My fiancé and are great debaters. We LOVE to debate about everything.
Looking from the outside in some would think that we argue a lot. That truly isn’t the case. It is true, we both are opinionated and stubborn and love a well spirited debate about almost any subject. We have been known to argue the meaning of life, the merits of reality tv, religion, and Pacific Rim.
It is not uncommon to overhear us saying…
You get the idea.
However lately some of our spirited debates have devolved into full blown arguments. Debating with more than a sprinkling of yelling and/or crying. A couple examples are the now infamous; need for alone time vs. the need for snuggles and attention or the great logical vs. emotional debate of 2014.
In this debating/arguing/making up cycle, I have come to realize that Matt and I are very different. He is logical, intelligent, honest and straight forward- my Spock. However like the Vulcan himself, he also has a tender and emotional side – deep inside… but it is in there. I, on the other hand, am a passionate and emotional girl. I can go from sweetly loving to scorched earth in 30 seconds flat. This has all led me to discussions with good friends. I have had lots of advice that Matt and I need to work on our communication skills. However being an anti self help, hard headed, “psychology is a myth”, I prefer the Asian way of dealing with things kind of gal (long story for another day) – I have to wonder. Do we really?

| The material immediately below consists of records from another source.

According to ML-r2SCAN with HSE06 band edges, a lithium-on-zinc substitution (Li_Zn) in Zn2Sr2O2SeS (space group P3m1, No. 156) (remark: further charges may be stable) has a (0/-1) thermodynamic transition level above the valence band edge of 0.43 eV.
At the ML-DFT-HSE06 level, a nitrogen-on-selenium substitution (N_Se) in CdCu2SiTe2Se2 (space group Fmm2, No. 42) (remark: further charges may be stable) shows a (0/-1) thermodynamic transition level above the valence band edge of 0.05 eV.
According to ML-DFT-HSE06, a zinc-on-scandium substitution (Zn_Sc) in ScAgCaS3 (space group P21/m, No. 11) (remark: further charges may be stable) has a (0/-1) thermodynamic transition level above the valence band edge of 0.00 eV.
According to ML-DFT-r2SCAN, Mg on Ga's site in Ga2O3 (space group C2/m) (remark: further charges may be stable) has a (0/-1) thermodynamic transition level above the valence band edge of 1.10 eV.
According to ML-DD-RSH-CAM, a lithium-on-mercury substitution (Li_Hg) in Cd2HgTe3 (space group Cmc21, No. 36) (remark: further charges may be stable) has a (0/-1) thermodynamic transition level above the valence band edge of 0.01 eV.
According to ML-DFT-HSE06, Br on S's site in MgGa2Se2S2 (space group R-3m) (remark: further charges may be stable) has a (0/-1) thermodynamic transition level above the valence band edge of 2.30 eV.
At the ML-DFT-HSE06 level, a tellurium-on-oxygen substitution (Te_O) in Ti2In2O7 (space group C2/m, No. 12) (remark: further charges may be stable) shows a (0/-1) thermodynamic transition level above the valence band edge of 4.12 eV.
At the ML-r2SCAN+rVV10 with HSE06 band edges level, Cr on Zr's site in ZrSe2 (space group P-3m1) (remark: further charges may be stable) shows a (0/-1) thermodynamic transition level above the valence band edge of 0.29 eV.
At the ML-r2SCAN+rVV10 with HSE06 band edges level, a barium-site vacancy (V_Ba) in Bi8Mn8Sr3Ba (space group P3m1, No. 156) (remark: further charges may be stable) shows a (0/-1) thermodynamic transition level above the valence band edge of 0.06 eV.
According to ML-r2SCAN with HSE06 band edges, Al on Si's site in Si (space group P63/mmc) (remark: further charges may be stable) has a (0/-1) thermodynamic transition level above the valence band edge of 0.03 eV.
At the ML-DFT-HSE06 level, a copper-on-zinc substitution (Cu_Zn) in Sn2ZnMgAs4 (space group I-4, No. 82) (remark: further charges may be stable) shows a (0/-1) thermodynamic transition level above the valence band edge of 0.14 eV.
According to ML-DFT-HSE06, an arsenic-on-sulfur substitution (As_S) in hafnium trisulfide (HfS3) (space group P21/m, No. 11) (remark: further charges may be stable) has a (0/-1) thermodynamic transition level above the valence band edge of 1.34 eV.
At the ML-DD-RSH-CAM level, a nitrogen-on-sulfur substitution (N_S) in lithium hexathiohypodiphosphate (Li4P2S6) (space group P-3m1, No. 164) (remark: further charges may be stable) shows a (0/-1) thermodynamic transition level above the valence band edge of 1.06 eV.
According to ML-DFT-HSE06, Dy on Ag's site in Cu3AgP8 (space group P21) (remark: further charges may be stable; 4f levels left out) has a (0/-1) thermodynamic transition level above the valence band edge of 1.37 eV.
At the ML-r2SCAN with HSE06 band edges level, a molybdenum-site vacancy (V_Mo) in strontium molybdate (SrMoO4) (space group I41/a, No. 88) (remark: further charges may be stable) shows a (0/-1) thermodynamic transition level above the valence band edge of 3.35 eV.
At the ML-r2SCAN with HSE06 band edges level, a fluorine-on-sulfur substitution (F_S) in CdMg2SeS2 (space group Cmc21, No. 36) (remark: further charges may be stable) shows a (0/-1) thermodynamic transition level above the valence band edge of 2.70 eV.
According to ML-r2SCAN with HSE06 band edges, an arsenic-on-oxygen substitution (As_O) in copper gallium oxide (CuGaO2) (space group R-3m, No. 166) (remark: further charges may be stable) has a (0/-1) thermodynamic transition level above the valence band edge of 1.20 eV.
At the ML-DD-RSH-CAM level, a native niobium interstitial (Nb_i) in scandium niobate (ScNbO4) (space group Cmcm, No. 63) (remark: further charges may be stable) shows a (0/-1) thermodynamic transition level above the valence band edge of 5.87 eV.
According to ML-DFT-HSE06, hydrogen at an interstitial site (H_i) in LuTlTe2 (space group R-3m, No. 166) (remark: further charges may be stable) has a (0/-1) thermodynamic transition level above the valence band edge of 0.03 eV.
At the ML-DD-RSH-CAM level, Si on Sb's site in SbI3 (space group R-3) (remark: further charges may be stable) shows a (0/-1) thermodynamic transition level above the valence band edge of 1.53 eV.
According to ML-r2SCAN+rVV10 with HSE06 band edges, Au vacancy in BaAu2TiSe4 (space group I222) (remark: further charges may be stable) has a (0/-1) thermodynamic transition level above the valence band edge of 0.02 eV.
At the ML-DD-RSH-CAM level, As on S's site in ScHS (space group P42mc) (remark: further charges may be stable) shows a (0/-1) thermodynamic transition level above the valence band edge of 0.67 eV.
According to ML-DFT-HSE06, a nitrogen-on-oxygen substitution (N_O) in AgRbO (space group I4/mmm, No. 139) (remark: further charges may be stable) has a (0/-1) thermodynamic transition level above the valence band edge of 2.36 eV.
According to ML-r2SCAN+rVV10 with HSE06 band edges, a fluorine-on-oxygen substitution (F_O) in nickel dioxide (NiO2) (space group P-3m1, No. 164) (remark: further charges may be stable) has a (0/-1) thermodynamic transition level above the valence band edge of 1.86 eV.
At the ML-r2SCAN+rVV10 with HSE06 band edges level, a strontium-on-rubidium substitution (Sr_Rb) in UPt3Rb2S6 (space group Fmmm, No. 69) (remark: further charges may be stable) shows a (0/-1) thermodynamic transition level above the valence band edge of 1.96 eV.
At the ML-DFT-HSE06 level, antisite bismuth on the oxygen sublattice (Bi_O) in BiLa3O3 (space group C2/m, No. 12) (remark: further charges may be stable) shows a (0/-1) thermodynamic transition level above the valence band edge of 0.00 eV.
At the ML-r2SCAN with HSE06 band edges level, a titanium-on-aluminum substitution (Ti_Al) in strontium aluminate (SrAl2O4) (space group P63, No. 173) (remark: further charges may be stable) shows a (0/-1) thermodynamic transition level above the valence band edge of 5.70 eV.
At the ML-DFT-HSE06 level, a calcium-on-scandium substitution (Ca_Sc) in scandium nitride (ScN) (space group Fm-3m, No. 225) (remark: further charges may be stable) shows a (0/-1) thermodynamic transition level above the valence band edge of 0.00 eV.
At the ML-r2SCAN+rVV10 with HSE06 band edges level, a francium-site vacancy (V_Fr) in C2H8NFrO6P2 (space group P-1, No. 2) (remark: further charges may be stable) shows a (0/-1) thermodynamic transition level above the valence band edge of 1.97 eV.
According to ML-DD-RSH-CAM, a selenium-site vacancy (V_Se) in Be6Ta2Sr4Si15Se9O36 (space group R3m, No. 160) (remark: further charges may be stable) has a (0/-1) thermodynamic transition level above the valence band edge of 4.56 eV.
At the ML-r2SCAN with HSE06 band edges level, an arsenic-on-selenium substitution (As_Se) in RuBiSe (space group P21/c, No. 14) (remark: further charges may be stable) shows a (0/-1) thermodynamic transition level above the valence band edge of 0.02 eV.
At the ML-DFT-HSE06 level, Ni on Zn's site in Zn2SnSiAs4 (space group I-4) (remark: further charges may be stable) shows a (0/-1) thermodynamic transition level above the valence band edge of 0.78 eV.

I agree that there are times we can come a little closer to the middle and not be polarized. I think in a very loving and natural way we are getting there. Sure… there will be some bruised egos and emo playlists along the way, but I think that, in our own unique crazy way, we will work this all out. I also want to mention the fact that I am a great lover of the differences we bring to the relationship. Matthew is “such a man”. He steps up to the plate of responsibility, he makes me feel safe, and loved, wanted and sexy. He opens my doors; he pays for dinner, and he carries my groceries. He doesn’t always know what to say when I cry, and whenever I have a problem he wants to solve it rather than talk about how it makes me feel.
I like to think that I bring a nurturing element to our relationship; I make pretty things, coordinate birthdays and celebrations, cook brunch and dinners — smell nice, snuggle, and yes — sometimes I flip out and want to spend the day watching sad reruns and eating sweet treats in bed. When I see my man stressing out, and the weight of the world is on his shoulders, I just want to bring him food and hold him close.
Do we need to work on our communication skills? Maybe a little. Maybe not. I don’t really understand or really want to become more alike. Sure.. we can probably try to come up with a way to talk about certain subjects without getting our debate devolving into an argument. This all said, our great debates are never mean spirited and always end with an I love you…so is it so bad?